Tarek works in a studio on Alexandria’s Sharia Mahatet El Raml, named after the famous waterfront square in the center of the city. The studio belonged originally to her grandfather, a professional painter of film posters. Although only recently extinct, the painted-poster genre has already been snapped up by cultural nostalgists, as well as contemporary professionals. Artists as diverse as Lara Baladi, Hani Rashed, and Shirana Shahbazi have each reused or adapted some element of the long-standing handmade pop culture practice in their own work. Her grandfather’s métier is not, however, Tarek’s first interest. (She comes by her own idiom via Frank Miller animations and second-hand Marvel comics.) It is rather the occupation of a studio (his studio) that links their practices.
What was the difference between the comic book page original and its “fine art” equivalent as it appeared on the wall of the Townhouse Factory space? Besides the switch in medium, from ink to painting, and scale, from page to wall-size, little had changed.
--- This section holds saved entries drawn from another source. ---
Surrogate-model predictions

Pm-3m YMg(100) on Fd-3m La2Sn2O7(100) / ML-predicted r2SCAN+rVV10 (remark: this method failed a lab check: work of separation) / interface separation energy: 3.65 J/m²
Ti(10-10)/RuO2(100) stack / ML-predicted r2SCAN+rVV10 / interface separation energy: 7.91 J/m²
TaN(11-20) (P-6m2)/PtIn2(110) stack / ML-predicted r2SCAN+rVV10 / interface separation energy: 2.36 J/m²
Ni(110)/La2SiO5(100) stack / ML-predicted r2SCAN+rVV10 (remark: this method failed a lab check: work of separation) / interface separation energy: 1.54 J/m²
Rh(111) coating on corundum-structured Ga2O3(11−20) / ML-predicted r2SCAN+rVV10 (remark: this method failed a lab check: a work of adhesion's change between two substrates) / work of interfacial separation per unit area: 1.75 J/m²
hexagonal NbN(10-11)/WSe2(0001) stack / ML-predicted r2SCAN+rVV10 (remark: this method failed a lab check: work of separation) / interface separation energy: 1.45 J/m²
P63/mmc Tc(10-11) on I4/mcm Zr2Ni(101) / ML-predicted r2SCAN+rVV10 / interface separation energy: 4.9 J/m²
YOF(0001)/Ag2ZnSiS4(010) stack / ML-predicted r2SCAN+rVV10 / interface separation energy: 0.49 J/m²
Pm-3m NdHg(100) on P63/mmc Mg(0001) / ML-predicted r2SCAN+rVV10 / interface separation energy: 1.52 J/m²
Fm-3m HfO2(111) on Pn-3m SiC2N4(111) / ML-predicted r2SCAN+rVV10 / interface separation energy: 1.29 J/m²
RbGeI3(100)/FeSe2(101) stack / ML-predicted r2SCAN+rVV10 / interface separation energy: 0.38 J/m²
TaSe3(001)/LaPt2(110) stack / ML-predicted r2SCAN+rVV10 / interface separation energy: 1.67 J/m²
Machine-learning estimates, not calculations

ML-r²SCAN+rVV10 gives rhombohedral MoS2 (0001) on a hexagonal CdSe (0001)B substrate a work of interfacial separation of 0.3 J m⁻².
ML-r²SCAN+rVV10 predicts that InAs (100) on a CuCrO2 (1-102) substrate has a work of interfacial separation of 1 J m⁻².
ML-r²SCAN+rVV10 predicts that BaHfN2 (001) on a tetragonal GeO2 (100) substrate has a work of interfacial separation of 0.9 J m⁻².
ML-r²SCAN+rVV10 predicts that Au (111) on a Ba2ZnO3 (010) substrate (remark: this method failed a lab check: work of separation) has a work of interfacial separation of 0.7 J m⁻².
ML-r²SCAN+rVV10 gives MnP-type NiSi (210) covered by CuPd (110) (remark: this method has passed no lab check, and failed one on pairs that react) a work of separation (WoS) of 3.5 J m⁻².
ML-r²SCAN+rVV10 gives Ag3Sn (001) on a BaF2 (111) substrate (remark: this method failed a lab check: work of separation) a work of interfacial separation of 0.4 J m⁻².
ML-r²SCAN+rVV10 predicts that Pm-3m ThTe(111) on Cmcm ScGe2(010) has a work of interfacial separation of 2.8 J m⁻².
ML-r²SCAN+rVV10 predicts that Pb (110) on a TlAgTe (001) substrate (remark: this method failed a lab check: work of separation) has a work of interfacial separation of 0.8 J m⁻².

Calculated results with some random noise added

Formula  Symmetry  System  Theory  Remark  Result
monoclinic HfO2  -  Sc_Hf–Sn_Hf complex  approximate HSE06  the host may rearrange around Sc_Hf(+1)  E_bind for Fermi level at the host's own trapped hole's level (> 0 is attractive) -0.17 eV
O4 Si1 Zr1  I4_1/amd  La_Zr–N_O complex  approximate HSE06  -  E_bind for Fermi level in the middle of the gap (> 0 is attractive) -0.76 eV
MgO  Fm-3m  B on Mg's site next to a vacancy of O  approximate HSE06  B_Mg–v_O can rearrange into a lower defect  E_bind for Fermi level in the middle of the gap (> 0 is attractive) 0.57 eV
wurtzite AlN  P63mc  Ge on Al's site next to Zr on Al's site  approximate HSE06  -  trap level Et − Ev (-/0) 5.08 eV
alpha-quartz SiO2  -  B_Si–H_i complex  approximate HSE06  -  E_bind for neutral defects (> 0 is attractive) 6.09 eV
theta-Al2O3  C2/m  Hf_Al–H_i complex  approximate HSE06  -  trap level Et − Ev (0/2+) 3.43 eV
diamond cubic Si  -  B_Si–Mn_i complex  approximate HSE06  at or just beyond a band edge in HSE06  trap level Et − Ev (-/0) 1.05 eV
cubic InP  F-43m  Sn_In–Sn_In complex  approximate HSE06  -  E_bind for neutral defects (> 0 is attractive) -0.75 eV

Surrogate-model predictions

{"formula": "ZnGaInO4", "sg": "P2/m", "case": "Be–La complex (Be_Ga–La_Ga), an ordered alloy", "xc": "ML-estimated DFT-HSE06", "remark": "shallow levels aren't counted", "ε(+/0) − Ev [eV]": 0.68}
{"formula": "GaP", "case": "F–K complex (F_i–K_i)", "xc": "surrogate DFT-HSE06", "complex binding energy for neutral defects (isolated defects minus complex) [eV]": 2.65}
{"formula": "rhombohedral AlLaO3", "sg": "R-3c", "case": "Sr–Zn complex (Sr_La–Zn_La)", "xc": "estimated DFT-HSE06", "complex binding energy for neutral defects (isolated defects minus complex) [eV]": 0.57}
{"formula": "beta-Ga2O3", "sg": "C2/m", "case": "As–Cl complex (As_O–Cl_O)", "xc": "ML-estimated DFT-HSE06", "complex binding energy for As_O^3+ + Cl_O^+ -> (As_O-Cl_O)^4+ (isolated defects minus complex) [eV]": -0.62}
{"formula": "rutile GeO2", "case": "Nb diffusing interstitially, net charge 0", "xc": "estimated DFT-r2SCAN", "migration barrier [eV]": 1.33}
{"formula": "monoclinic HfO2", "sg": "P2_1/c", "case": "F–Fe complex (F_i–Fe_i)", "xc": "ML-estimated DFT-HSE06", "complex binding energy for Fermi energy at the conduction band edge (isolated defects minus complex) [eV]": 0.09}
{"formula": "quartz (SiO2)", "sg": "P3_221", "case": "Ca–Fe complex (Ca_Si–Fe_Si)", "xc": "ML-predicted DFT-HSE06", "remark": "shallow levels aren't counted", "ε(2+/+) − Ev [eV]": 0.37}
{"formula": "h-BN", "sg": "P63/mmc", "case": "C on B's site next to In on B's site", "xc": "ML-DFT-HSE06", "remark": "shallow levels aren't counted", "ε(-/2-) − Ev [eV]": 5.52}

Nonetheless, though perhaps unintentionally, Tarek’s work had come full circle to intersect with that of her studio’s original protagonist: the poster painter. The combined text and image were emphatic and open-ended.
Near 3m Hassan, a TV set on top of a podium played and replayed Lotfy’s A Letter to a Lover. A chubby prepubescent boy, a sort of archetypal naughty kid, ran around with a can of spray paint in a largely concrete, lower-middle-class Cairene neighborhood. Despite the demographic density of such areas, the boy was apparently unwatched. If you looked hard, the strangled sunlight suggested early-morning filming. The boy was both cowardly and delighted with the minor crimes he was getting away with.
The simple comedy was complicated by a female voiceover repeating in Arabic a line taken from Daniel Defoe’s Robinson Crusoe: “Then I grabbed my sword & stuck it to the belt around my waist. I took an axe & gave it to Furady [sic]. Finally I took my telescope & climbed to the top of the hill with Furady [sic] to see how many savages had come this time.” The mysterious alignment suggested some deeper meaning, although what this was remained unclear. The repetition of the voiceover was soothing, like a mantra intended to accompany some personal ritual. Were we watching one boy’s game of men and savages? Was this boy a Crusoe or a Friday or a Carib? Were the delinquencies of amateur graffiti so different from those dreamt by other overgrown schoolboys of an earlier age, who were more likely to have actually read Robinson Crusoe? The caption-writer has misspelled “Friday” but this boy got the idea, and so did we.